My descendance from Holocaust survivors does not, as it turns out, begin to explain why I feel personally offended by racism. Rather, and probably to a myopic extent, I grew up understanding race in terms of white people against black people — as a continuing, centuries-long conflict between the evil of white supremacy versus the resistance of the descendants of the African people enslaved and oppressed under its doctrine. I still see white supremacy as focal to understanding American social and political development, but contemporary local and world politics obviously reflect bigotry across a far broader spectrum than merely black and white. This includes surging Anti-Muslim sentiment, hatred and violence against the LGBT community, political targeting of “Mexicans” and of course the ubiquitous anti-Semitism now boldly emerging from the shadows. Let’s face it. It’s kind of ugly out there. At some times more than at others, it feels like bigotry is on the march and good people are reminded by Dr. King to oppose injustice anywhere as a threat to justice everywhere. In that sense, I am compelled to oppose bigotry whenever I see it– not simply when I see it directed against “my own.”

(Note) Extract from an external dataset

0.002, 0.0014, 0.6141], ["Si", 0.1654, 0.3355, 0.6133], ["Si", 0.331, 0.6621, 0.6154], ["Si", 0.332, 0.1711, 0.6121], ["Si", 0.501, 0.5038, 0.6119], ["Si", 0.6639, 0.8307, 0.6154], ["Si", 0.5002, 0.0045, 0.6133], ["Si", 0.6611, 0.336, 0.6119], ["Si", 0.8307, 0.6708, 0.6134], ["Si", 0.8268, 0.1703, 0.6159], ["C", 0.1669, 0.6693, 0.6006], ["C", 0.3353, 0.0054, 0.5988], ["C", 0.1645, 0.168, 0.5992], ["C", 0.3325, 0.5002, 0.5989], ["C", 0.4977, 0.8346, 0.6013], ["C", 0.4967, 0.3357, 0.5982], ["C", 0.6664, 0.6688, 0.5983], ["C", 0.8328, 0.0028, 0.6021], ["C", 0.6644, 0.1695, 0.5989], ["C", 0.8313, 0.5029, 0.6], ["C", 0.0014, 0.8348, 0.5999], ["C", 0.9973, 0.3352, 0.6007], ["Si", 0.1669, 0.667, 0.5576], ["Si", 0.334, 0.001, 0.5568], ["Si", 0.1661, 0.1668, 0.557], ["Si", 0.3332, 0.5001, 0.5571], ["Si", 0.4995, 0.8333, 0.5581], ["Si", 0.499, 0.3335, 0.5565], ["Si", 0.6666, 0.6671, 0.5569], ["Si", 0.8332, 0.0007, 0.5584], ["Si", 0.6663, 0.1667, 0.557], ["Si", 0.833, 0.5006, 0.5573], ["Si", 0.0001, 0.8333, 0.5573], ["Si", 0.9991, 0.3333, 0.5578], ["C", 0.1667, 0.5, 0.5431], ["C", 0.3333, 0.8333, 0.5431], ["C", 0.1667, 1.0, 0.5431], ["C", 0.3333, 0.3333, 0.5431], ["C", 0.5, 0.6667, 0.5431], ["C", 0.5, 0.1667, 0.5431], ["C", 0.6667, 0.5, 0.5431], ["C", 0.8333, 0.8333, 0.5431], ["C", 0.6667, 1.0, 0.5431], ["C", 0.8333, 0.3333, 0.5431], ["C", 0.0, 0.6667, 0.5431], ["C", 0.0, 0.1667, 0.5431], ["Si", 0.1667, 0.5, 0.5007], ["Si", 0.3333, 0.8333, 0.5007], ["Si", 0.1667, 1.0, 0.5007], ["Si", 0.3333, 0.3333, 0.5007], ["Si", 0.5, 0.6667, 0.5007], ["Si", 0.5, 0.1667, 0.5007], ["Si", 0.6667, 0.5, 0.5007], ["Si", 0.8333, 0.8333, 0.5007], ["Si", 0.6667, 1.0, 0.5007], ["Si", 0.8333, 0.3333, 0.5007], ["Si", 0.0, 0.6667, 0.5007], ["Si", 0.0, 0.1667, 0.5007], ["C", 0.1667, 0.6667, 0.4866], ["C", 0.3333, 0.0, 0.4866], ["C", 0.1667, 0.1667, 0.4866], ["C", 0.3333, 0.5, 0.4866], ["C", 0.5, 0.8333, 0.4866], ["C", 0.5, 0.3333, 0.4866], ["C", 0.6667, 0.6667, 0.4866], ["C", 0.8333, 0.0, 0.4866], ["C", 0.6667, 0.1667, 0.4866], ["C", 0.8333, 0.5, 0.4866], ["C", 0.0, 0.8333, 0.4866], ["C", 0.0, 0.3333, 0.4866], ["Si", 0.1667, 0.6667, 0.4444], ["Si", 0.3333, 0.0, 0.4444], ["Si", 0.1667, 0.1667, 0.4444], ["Si", 0.3333, 0.5, 0.4444], ["Si", 0.5, 0.8333, 0.4444], ["Si", 0.5, 0.3333, 0.4444], ["Si", 0.6667, 0.6667, 0.4444], ["Si", 0.8333, 0.0, 0.4444], ["Si", 0.6667, 0.1667, 0.4444], ["Si", 0.8333, 0.5, 0.4444], ["Si", 0.0, 0.8333, 0.4444], ["Si", 0.0, 0.3333, 0.4444], ["C", 1.0, 0.5, 0.4304], ["C", 0.1667, 0.8333, 0.4304], ["C", 0.0, 0.0, 0.4304], ["C", 0.1667, 0.3333, 0.4304], ["C", 0.3333, 0.6667, 0.4304], ["C", 0.3333, 0.1667, 0.4304], ["C", 0.5, 0.5, 0.4304], ["C", 0.6667, 0.8333, 0.4304], ["C", 0.5, 1.0, 0.4304], ["C", 0.6667, 0.3333, 0.4304], ["C", 0.8333, 0.6667, 0.4304], ["C", 0.8333, 0.1667, 0.4304], ["Si", 1.0, 0.5, 0.388], ["Si", 0.1667, 0.8333, 0.388], ["Si", 0.0, 0.0, 0.388], ["Si", 0.1667, 0.3333, 0.388], ["Si", 0.3333, 0.6667, 0.388], ["Si", 0.3333, 0.1667, 0.388], ["Si", 0.5, 0.5, 0.388], ["Si", 0.6667, 0.8333, 0.388], ["Si", 0.5, 1.0, 0.388], ["Si", 0.6667, 0.3333, 0.388], ["Si", 0.8333, 0.6667, 0.388], ["Si", 0.8333, 0.1667, 0.388], ["C", 0.1667, 0.6667, 0.3739], ["C", 0.3333, 0.0, 0.3739], ["C", 0.1667, 0.1667, 0.3739], ["C", 0.3333, 0.5, 0.3739], ["C", 0.5, 0.8333, 0.3739], ["C", 0.5, 0.3333, 0.3739], ["C", 0.6667, 0.6667, 0.3739], ["C", 0.8333, 0.0, 0.3739], ["C", 0.6667, 0.1667, 0.3739], ["C", 0.8333, 0.5, 0.3739], ["C", 0.0, 0.8333, 0.3739], ["C", 0.0, 0.3333, 0.3739], ["H", 0.1667, 0.6667, 0.3499], ["H", 0.3333, 0.0, 0.3499], ["H", 0.1667, 0.1667, 0.3499], ["H", 0.3333, 0.5, 0.3499], ["H", 0.5, 0.8333, 0.3499], ["H", 0.5, 0.3333, 0.3499], ["H", 0.6667, 0.6667, 0.3499], ["H", 0.8333, 0.0, 0.3499], ["H", 0.6667, 0.1667, 0.3499], ["H", 0.8333, 0.5, 0.3499], ["H", 0.0, 0.8333, 0.3499], ["H", 0.0, 0.3333, 0.3499], ["Si", 0.0015, 0.4981, 0.002], ["Si", 0.1682, 0.8303, 0.0004], ["Si", 0.0049, 0.0003, 0.999], ["Si", 0.1672, 0.3322, 0.0002], ["Si", 0.3341, 0.663, 0.999], ["Si", 0.3321, 0.1606, 0.9996], ["Si", 0.498, 0.4929, 0.9994], ["Si", 0.6702, 0.8316, 0.9999], ["Si", 0.4974, 0.9941, 0.9994], ["Si", 0.6693, 0.333, 0.9993], ["Si", 0.835, 0.6655, 0.0018], ["Si", 0.8315, 0.1617, 0.9989], ["C", 0.1688, 0.6639, 0.0145], ["C", 0.3337, 0.9969, 0.0146], ["C", 0.1685, 0.167, 0.014], ["C", 0.3345, 0.4981, 0.0134], ["C", 0.5014, 0.8297, 0.0136], ["C", 0.501, 0.3292, 0.0132], ["C", 0.6651, 0.6621, 0.0134], ["C", 0.8365, 0.9989, 0.0136], ["C", 0.6657, 0.1642, 0.0126], ["C", 0.8337, 0.4976, 0.0148], ["C", 0.0019, 0.8328, 0.0139], ["C", 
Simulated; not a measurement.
{"formula": "Fe4Rh2Ir3", "space_group": "C2/m", "property": "plasma frequency and Fermi velocity", "method": {"name": "r²SCAN", "program": "The DFT code and BoltzTraP2 26.3.1", "known_error": "In our tests on 28 metals, its plasma frequencies missed the measured ones by 13% in the median and were mostly too high, most of all in the magnets Fe and FeSn, at 1.7 and 2.6 times the measured."}, "notes": ["BoltzTraP2 interpolated the bands from 5126 irreducible k-points. The sums over the Fermi surface are at 300 K, without spin–orbit coupling. The plasma frequency is Drude's, unscreened. All electrons are taken to have one mean free path λ, which isn't calculated. Correlations that make electrons heavier are left out.", "These are the figures of the magnetic order that is given, and can change much with that order.", "The remaining notes are on the crystal's structure and ground state.", "r²SCAN puts the magnetic metals Cr, Fe and Co too low in energy beside many of their compounds, so one that has been made can seem unstable, most of all where that element is among its competing phases.", "r²SCAN can give a metal moments that are too large, or that the real one lacks, and can choose the wrong order."], "values": {"plasma_frequency_eV": 2.86, "rms_fermi_velocity_1e5_m_per_s": 2.66, "resistivity_times_mean_free_path_1e-16_ohm_m2": 17.1, "lowest_plasma_frequency_eV": 2.33, "highest_plasma_frequency_eV": 3.25, "resistivity_times_mean_free_path_along_best_axis_1e-16_ohm_m2": 13.1, "resistivity_times_mean_free_path_along_worst_axis_1e-16_ohm_m2": 24.8}, "structure": {"cell": {"a": 8.142, "b": 3.836, "c": 7.901, "beta": 103.97}, "sites": [["Fe", "4i", 0.0063, 0, 0.3346], ["Fe", "4i", 0.3368, 0, 0.1099], ["Rh", "4i", 0.3286, 0, 0.779], ["Ir", "2a", 0, 0, 0], ["Ir", "4i", 0.3359, 0, 0.4397]], "relaxed_in": "r²SCAN", "starting_structure": "a calculated one from the Alexandria database"}, "ground_state": {"method": "r²SCAN", "program": "dft", "energy_above_hull_meV_per_atom": 76, "magnetic_order": "antiferromagnetic"}, "notes_on_the_results": {"notes": ["The plasma frequency is 3.25 eV along b, 2.93 at 15° from c and 2.33 at 15° from the normal to the bc plane, with a root mean square of 2.86. On their own k-mesh, these sums have 0.59 states per eV and atom at the Fermi level.", "The resistivity times λ is 13.1 × 10⁻¹⁶ Ω m² along b, 16.9 at 17° from c and 24.8 at 17° from the normal to the bc plane, with a harmonic mean of 17.1."]}, "run_times": {"this_property": ["r²SCAN single point with band energies, 31 runs (18 atoms, 432 k-points, spin-polarised): from 43 s (bands at 321 k-points) to 4.0 min (bands at 284 k-points) on 16 vCPUs, summing to 48 min.", "BoltzTraP2, band interpolation and Boltzmann transport, 4 runs (18 atoms): from 4 s (26 bands, 82 irreducible k-points) to 23 s (26 bands, 1,985 irreducible k-points) on 4 vCPUs (AMD EPYC), summing to 39 s.", "BoltzTraP2, band interpolation and Boltzmann transport (18 atoms, 26 bands, 5,126 irreducible k-points): 65 s on 32 vCPUs (AMD EPYC).", "Together these used 13 vCPU-hours."]}}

Maybe this is one thing that sets me apart from John Podhoretz. Racism is the number one reason — by far — that I never supported the GOP. John wasn’t similarly hampered by the same reservations, but that’s a post for another day. For today, I want to be on good terms with Podhoretz. Accordingly, I will not link to controversial writings about his anti-gay sentiments, nor to his history of low-brow insults. I further refuse to hold his father’s racism against him, nor do I blame him for his receipt of nepotistic benefit when he took his current position at Commentary. I refuse to do *any of this* because Americans need to start reaching across the divides or partisanship, sectarianism, and ideology. I even apologized to Hugh Hewitt for heaven’s sake, so anything really is possible. The key and missing ingredient in this process is that Americans need to start listening to one another more and they need to start listening better. While that may not happen for me and J-Pod in the immediate future, I still have the audacity to hope.